● **Activity list**
a) According to the text on the workshop series, how many keynote presentations will be given in each workshop?
b) List all the more specific themes of the two-day workshops that are numbered in the text on the workshop series.

● **Document passage**

↓

The overall theme of the workshop series is Sustainable consumption, everyday life and social change. The more specific themes of each two-day workshop are respectively (1) contemporary research in the Nordic countries, (2) future theoretical and methodological challenges, and (3) policy and interventions.

In each workshop, two keynote presentations will be given on a specific topic. There will be time allocated for joint discussions on these topics, as well as sessions in which research plans, conference presentations and article manuscripts are discussed in smaller groups that can focus on, for example, particular fields of consumption (e.g. energy, food, transport). Time is dedicated for planning future collaboration among workshop participants, such as research project proposals, conference sessions and streams, and joint articles.

Contemporary research in the Nordic countries. April 2020 at the University of Helsinki, Finland. The first workshop of the series focuses on the current research in consumption and daily life, and the ways to understand and direct social change. One of the aims of the workshop is to understand the ways inter- and transdisciplinarity could be better utilised in research to understand contemporary consumption and social life. Time is also devoted for the participants to express their expectations regarding the workshop series.

Future theoretical and methodological challenges. December 2020 at the Aalborg University in Copenhagen, Denmark. The second workshop is devoted to development of practice theories and the current theoretical and methodological challenges. Some of the current challenges have been identified in literature (e.g. Keller et al., 2016), but the aim of the workshop is to find ways to overcome these challenges and thus to further develop the theory to better respond to the needs for social change (Hansen, 2016; Jensen and Quitzau, 2017).

↑

● **Excerpted records**
↓

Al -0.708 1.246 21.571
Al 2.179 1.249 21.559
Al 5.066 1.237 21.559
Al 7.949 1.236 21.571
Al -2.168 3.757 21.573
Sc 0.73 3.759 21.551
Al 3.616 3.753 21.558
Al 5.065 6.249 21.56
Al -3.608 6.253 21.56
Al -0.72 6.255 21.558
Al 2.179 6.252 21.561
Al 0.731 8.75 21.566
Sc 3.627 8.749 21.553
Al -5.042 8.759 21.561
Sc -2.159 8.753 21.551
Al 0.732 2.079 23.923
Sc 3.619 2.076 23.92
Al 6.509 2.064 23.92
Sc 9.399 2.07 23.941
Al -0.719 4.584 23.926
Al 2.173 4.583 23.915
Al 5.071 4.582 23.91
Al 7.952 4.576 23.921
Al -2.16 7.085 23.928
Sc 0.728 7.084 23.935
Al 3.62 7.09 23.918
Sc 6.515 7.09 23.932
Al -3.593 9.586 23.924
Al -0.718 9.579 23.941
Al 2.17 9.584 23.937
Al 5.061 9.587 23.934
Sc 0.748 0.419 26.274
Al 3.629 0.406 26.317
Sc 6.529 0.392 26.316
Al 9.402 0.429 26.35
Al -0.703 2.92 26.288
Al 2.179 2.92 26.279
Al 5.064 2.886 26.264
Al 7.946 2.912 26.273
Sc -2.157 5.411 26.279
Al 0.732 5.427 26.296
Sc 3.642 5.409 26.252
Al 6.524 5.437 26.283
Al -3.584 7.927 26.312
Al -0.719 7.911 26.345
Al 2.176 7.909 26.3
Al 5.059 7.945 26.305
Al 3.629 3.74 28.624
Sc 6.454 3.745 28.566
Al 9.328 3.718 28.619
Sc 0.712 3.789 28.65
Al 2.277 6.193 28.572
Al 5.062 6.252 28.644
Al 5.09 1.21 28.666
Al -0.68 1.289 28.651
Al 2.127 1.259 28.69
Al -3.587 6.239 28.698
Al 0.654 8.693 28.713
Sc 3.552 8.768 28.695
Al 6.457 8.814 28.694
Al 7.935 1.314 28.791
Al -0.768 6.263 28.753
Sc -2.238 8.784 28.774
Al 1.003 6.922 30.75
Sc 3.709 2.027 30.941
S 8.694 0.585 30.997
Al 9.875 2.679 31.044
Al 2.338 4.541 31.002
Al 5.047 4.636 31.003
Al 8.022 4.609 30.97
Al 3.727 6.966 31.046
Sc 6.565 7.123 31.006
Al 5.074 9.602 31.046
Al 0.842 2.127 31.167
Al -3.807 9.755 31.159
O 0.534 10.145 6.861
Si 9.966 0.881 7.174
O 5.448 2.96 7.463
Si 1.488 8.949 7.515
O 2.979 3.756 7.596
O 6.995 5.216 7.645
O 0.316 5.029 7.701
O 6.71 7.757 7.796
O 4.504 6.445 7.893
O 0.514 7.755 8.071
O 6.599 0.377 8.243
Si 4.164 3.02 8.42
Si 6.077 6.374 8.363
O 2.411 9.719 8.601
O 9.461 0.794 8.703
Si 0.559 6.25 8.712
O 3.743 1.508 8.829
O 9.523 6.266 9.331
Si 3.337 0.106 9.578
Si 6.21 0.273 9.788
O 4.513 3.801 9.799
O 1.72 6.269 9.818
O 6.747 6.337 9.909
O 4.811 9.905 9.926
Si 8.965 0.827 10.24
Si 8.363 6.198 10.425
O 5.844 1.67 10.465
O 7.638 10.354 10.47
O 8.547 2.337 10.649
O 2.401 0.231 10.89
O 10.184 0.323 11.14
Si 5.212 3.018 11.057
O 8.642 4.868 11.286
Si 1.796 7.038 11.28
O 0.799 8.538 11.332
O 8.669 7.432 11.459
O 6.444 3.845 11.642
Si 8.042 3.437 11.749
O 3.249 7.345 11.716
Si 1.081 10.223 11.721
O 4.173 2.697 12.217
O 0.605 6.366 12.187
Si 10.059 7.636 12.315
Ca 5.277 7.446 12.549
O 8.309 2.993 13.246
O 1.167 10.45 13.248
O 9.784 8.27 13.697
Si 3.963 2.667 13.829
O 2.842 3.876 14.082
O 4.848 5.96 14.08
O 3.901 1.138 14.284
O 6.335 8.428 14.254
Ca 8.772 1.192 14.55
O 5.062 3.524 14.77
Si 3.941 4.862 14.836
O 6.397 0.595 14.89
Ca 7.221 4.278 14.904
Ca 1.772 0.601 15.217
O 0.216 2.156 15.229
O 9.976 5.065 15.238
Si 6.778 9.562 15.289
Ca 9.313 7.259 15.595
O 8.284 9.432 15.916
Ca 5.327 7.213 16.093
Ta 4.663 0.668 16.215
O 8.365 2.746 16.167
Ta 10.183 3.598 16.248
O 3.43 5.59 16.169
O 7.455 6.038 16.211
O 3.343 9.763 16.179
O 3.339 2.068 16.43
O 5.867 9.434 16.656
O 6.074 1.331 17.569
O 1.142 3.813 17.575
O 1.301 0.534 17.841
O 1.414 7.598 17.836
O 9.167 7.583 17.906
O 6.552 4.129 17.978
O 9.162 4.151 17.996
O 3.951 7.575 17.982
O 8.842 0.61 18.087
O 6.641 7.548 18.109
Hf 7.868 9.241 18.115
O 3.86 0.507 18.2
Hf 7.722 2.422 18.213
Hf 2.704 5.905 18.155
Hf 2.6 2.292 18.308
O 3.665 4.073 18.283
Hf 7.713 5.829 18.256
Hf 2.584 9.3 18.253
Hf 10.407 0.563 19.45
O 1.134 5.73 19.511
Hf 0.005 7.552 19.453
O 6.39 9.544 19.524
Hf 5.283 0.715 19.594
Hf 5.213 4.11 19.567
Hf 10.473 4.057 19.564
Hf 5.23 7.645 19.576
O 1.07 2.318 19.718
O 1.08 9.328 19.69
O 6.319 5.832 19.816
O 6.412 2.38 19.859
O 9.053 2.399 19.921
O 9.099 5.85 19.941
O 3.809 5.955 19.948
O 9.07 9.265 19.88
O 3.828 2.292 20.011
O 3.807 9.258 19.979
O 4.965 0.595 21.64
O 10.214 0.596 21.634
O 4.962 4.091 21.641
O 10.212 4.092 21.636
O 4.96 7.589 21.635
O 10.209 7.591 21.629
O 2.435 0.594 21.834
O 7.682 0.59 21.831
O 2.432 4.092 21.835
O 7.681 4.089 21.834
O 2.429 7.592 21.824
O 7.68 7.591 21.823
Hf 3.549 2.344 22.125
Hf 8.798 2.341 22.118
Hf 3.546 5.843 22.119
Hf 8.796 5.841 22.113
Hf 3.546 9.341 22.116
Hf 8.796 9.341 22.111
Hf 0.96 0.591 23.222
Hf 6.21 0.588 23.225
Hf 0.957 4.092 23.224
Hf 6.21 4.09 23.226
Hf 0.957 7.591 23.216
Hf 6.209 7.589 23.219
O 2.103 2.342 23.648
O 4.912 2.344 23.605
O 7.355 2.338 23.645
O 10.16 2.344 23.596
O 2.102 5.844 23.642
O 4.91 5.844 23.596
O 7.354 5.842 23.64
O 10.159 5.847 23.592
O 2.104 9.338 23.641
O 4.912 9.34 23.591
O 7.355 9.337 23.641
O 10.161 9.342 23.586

↑
↓

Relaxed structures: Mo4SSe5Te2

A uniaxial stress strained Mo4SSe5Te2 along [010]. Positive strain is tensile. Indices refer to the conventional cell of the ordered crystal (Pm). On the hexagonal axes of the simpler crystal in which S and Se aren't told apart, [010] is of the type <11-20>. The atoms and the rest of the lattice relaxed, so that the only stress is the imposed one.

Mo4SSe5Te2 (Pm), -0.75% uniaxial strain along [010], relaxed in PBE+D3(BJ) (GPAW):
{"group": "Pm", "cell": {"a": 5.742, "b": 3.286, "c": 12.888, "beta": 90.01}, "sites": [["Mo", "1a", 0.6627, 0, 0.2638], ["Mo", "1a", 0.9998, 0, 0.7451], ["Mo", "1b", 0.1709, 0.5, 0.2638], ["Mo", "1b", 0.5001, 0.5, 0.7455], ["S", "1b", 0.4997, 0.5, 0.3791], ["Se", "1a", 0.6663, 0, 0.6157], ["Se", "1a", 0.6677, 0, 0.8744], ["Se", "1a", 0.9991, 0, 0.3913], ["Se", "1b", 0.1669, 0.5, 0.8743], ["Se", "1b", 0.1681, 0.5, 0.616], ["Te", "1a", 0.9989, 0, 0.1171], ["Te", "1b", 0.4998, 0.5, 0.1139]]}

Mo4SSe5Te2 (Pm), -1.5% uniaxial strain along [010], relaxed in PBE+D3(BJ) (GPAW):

↑

● **Answers by item**
a) Two.

b)
- Contemporary research in the Nordic countries
- Future theoretical and methodological challenges
- Policy and interventions